How did the album come to be?
My first experience in music was joining Coxon Sound System. If you Google it you’ll know we were the main link for any music that came from Jamaica. If Coxon didn’t play it, it wouldn’t become a hit anywhere. Coxon was that powerful in the days before the internet. I was then asked to pick the songs for this CD. For me to choose different songs going back from those days, it was a great thing to do but so difficult. With all the music I grew up with, it was tough, but I was glad it wasn’t my favourite songs. This is about songs that inspire me and a lot of people as well.
How did you narrow it down to 60 songs?
I went looking for inspiring moments. I was thinking about the listener, as well. I wasn’t seeing it just through my eyes. I’m looking at what memories could people have of these great songs. The best way to look at it is: they were all songs that were in the charts and were massive, so that means we’ll all have some connection of when we first heard them and what memories they bring back. All of them for me bring back memories of when I was growing up.
You managed to get some cover versions of your own on there.
That was the clincher for me, that I could have a couple on there. I made sure to tell them: ‘Not the Reggae Reggae Sauce one’, because I was sick and tired of singing that. A couple of years ago it was a joy to go back to Jamaica and record my own new album called Rise Above. These tracks on this album are taken from that.
Has reggae been given the attention it should over here in the UK?
It has been given chances. Many other people find a different way of explaining it, but for me I do think that it’s a changing music, a changing morality, a changing vibe. It wasn’t made for the purpose of other music, and that’s why it’s very difficult to pin it down to one genre. Reggae has been five or six genres throughout the years and they’re all different, as opposed to rock music where if you listen to rock now, it doesn’t feel all that much different to the rock created back in the day by all those guys back in America. Reggae changes all the time: ska and rock steady are different, then the Rastafarian culture came along and brought reggae into it, and now it’s at the dancehall level. If you listen to dancehall now, it has no comparison to ska; it’s totally different. It is the most inspirational music, I think, out of all the genres.

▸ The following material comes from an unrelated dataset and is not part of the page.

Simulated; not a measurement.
{"formula": "Y2MgMnO6", "space_group": "C2/m", "property": "effective masses", "method": {"name": "r²SCAN+U without spin–orbit coupling or phonons, as the bare bands' conductivity masses, averaged over each edge's carriers at 300 K", "program": "The DFT code and BoltzTraP2 26.3.1"}, "notes": ["A carrier's mass is the harmonic mean over directions.", "The distance to the next band is the least at one k-point, among the states within 0.1 eV of the edge.", "The masses are averaged over magnetic domains.", "The moments are held in their order, which a real crystal may have lost at 300 K. Another order, even of nearly the same energy, can halve or double a heavy mass.", "These masses can depend strongly on the U, and with the same U two codes differed by a quarter in one of our tests. Real carriers in such a crystal may hop as small polarons, which are left out.", "The remaining notes are on the crystal's structure and ground state.", "In our tests on oxides, the gap in r²SCAN with a U missed measured ones by 0.5 eV on average, and was about as often too wide as too narrow.", "r²SCAN+U can choose the wrong magnetic order, or give one to a crystal that really has none."], "caution": "Some of these results are doubtful; see the notes after them.", "structure": {"cell": {"a": 9.269, "b": 5.312, "c": 5.358, "beta": 124.35}, "sites": [["Y", "4i", 0.2486, 0, 0.7279], ["Mg", "2a", 0, 0, 0], ["Mn", "2d", 0, 0.5, 0.5], ["O", "4i", 0.2624, 0, 0.1562], ["O", "8j", 0.0608, 0.2553, 0.3206]], "relaxed_in": "r²SCAN+U (U = 1.7 eV on Mn)", "starting_structure": "a calculated one from the Alexandria database"}, "values": {"electron_mass_mₑ": 5.9, "electron_masses_by_direction_mₑ": {"at 14° from the normal to the bc plane": 5.3, "along b": 5.9, "at 14° from c": 6.6}, "electron_density_of_states_mass_mₑ": 4.4, "effective_density_of_conduction_states_at_300_K_per_cm3": 2.3e+20, "distance_to_the_next_conduction_band_of_its_spin_eV": 0.19, "hole_mass_mₑ": 1.9, "hole_masses_by_direction_mₑ": {"along b": 0.88, "at 7° from [10−1]": 2.8, "at 27° from the normal to the ab plane": 10}, "hole_density_of_states_mass_mₑ": 3.2, "effective_density_of_valence_states_at_300_K_per_cm3": 1.4e+20, "distance_to_the_next_valence_band_of_its_spin_eV": 0.15}, "ground_state": {"method": "r²SCAN+U", "program": "dft", "energy_above_hull_meV_per_atom": 49, "magnetic_order": "antiferromagnetic"}, "notes_on_the_results": {"notes": ["The magnetic cell is twice as large as the crystal's primitive cell. That folds the bands, so the next band can be the same one, brought from another wavevector.", "The remaining notes are on the crystal's structure and ground state.", "The crystal lies 49 meV per atom above another structure of this formula, one from Alexandria in space group P2_1/c."], "on_the_method": {"known_error": "We have no test on magnets or on bands as narrow as its electrons', whose masses depend strongly on the functional and the U, and whose real carriers often hop as small polarons."}}, "run_times": {"this_property": ["r²SCAN+U single point with band energies, 5 runs (20 atoms, 192 k-points, spin-polarised): from 38 s (bands at 265 k-points) to 56 s (bands at 320 k-points) on 16 vCPUs (AMD EPYC), summing to 4.0 min.", "BoltzTraP2, band interpolation and Boltzmann transport (20 atoms, 14 bands, 652 irreducible k-points): 15 s on 4 vCPUs (AMD EPYC).", "Together these used 65 vCPU-minutes."]}}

It’s also the perfect music for summer.
It is: the Caribbean is about sunshine, about happiness and great vibes, and reggae represents that. Jamaica has always been a great patriarch for good vibes. I think when we listen to music it has an association with partying and summer, and the record companies hit on that. When we hear Shaggy in the charts, we know it’s summertime. When we hear Sean Paul, we know it’s summer.
Who should we be looking out for now in reggae?
The name in the mix is a young man by the name of Chronixx. He is the new hope. I like Chronixx: I play him a lot on my Radio 2 show. But whether or not he has the Marley factor, I wouldn’t like to answer that at this stage, but he’s a really fantastic find.
Brits are bad at barbecues: what do we get wrong, and what guidance can you offer?
At a barbecue everyone wants to be charge, and that’s not the way to go. There’s always one person that will have a bit more knowledge about how to run things around the barbecue. You should always let him or her do things. Barbecues though need help from others: it’s about pulling together and doing what the leader wants. And there’s no bigger marriage than music and food.
What’s your favourite view in Yorkshire?
I just did a gig a couple of weeks ago in Malton, and I was struck by how beautiful our country really is. You get out and see the rolling hills of Yorkshire up there, and it’s such a fantastic sight. I had a little bit more extra time to drive around and see. The countryside is amazing, especially if you live in London. We are part of this concrete jungle that is the capital city, and all around us are these concrete walls. Every now and again, I like to escape and go to the countryside, to different surroundings. It’s freeing.
Levi Roots Presents Reggae Reggae Hits: The Ultimate Reggae Album For The Summer is released on 21 July 2017.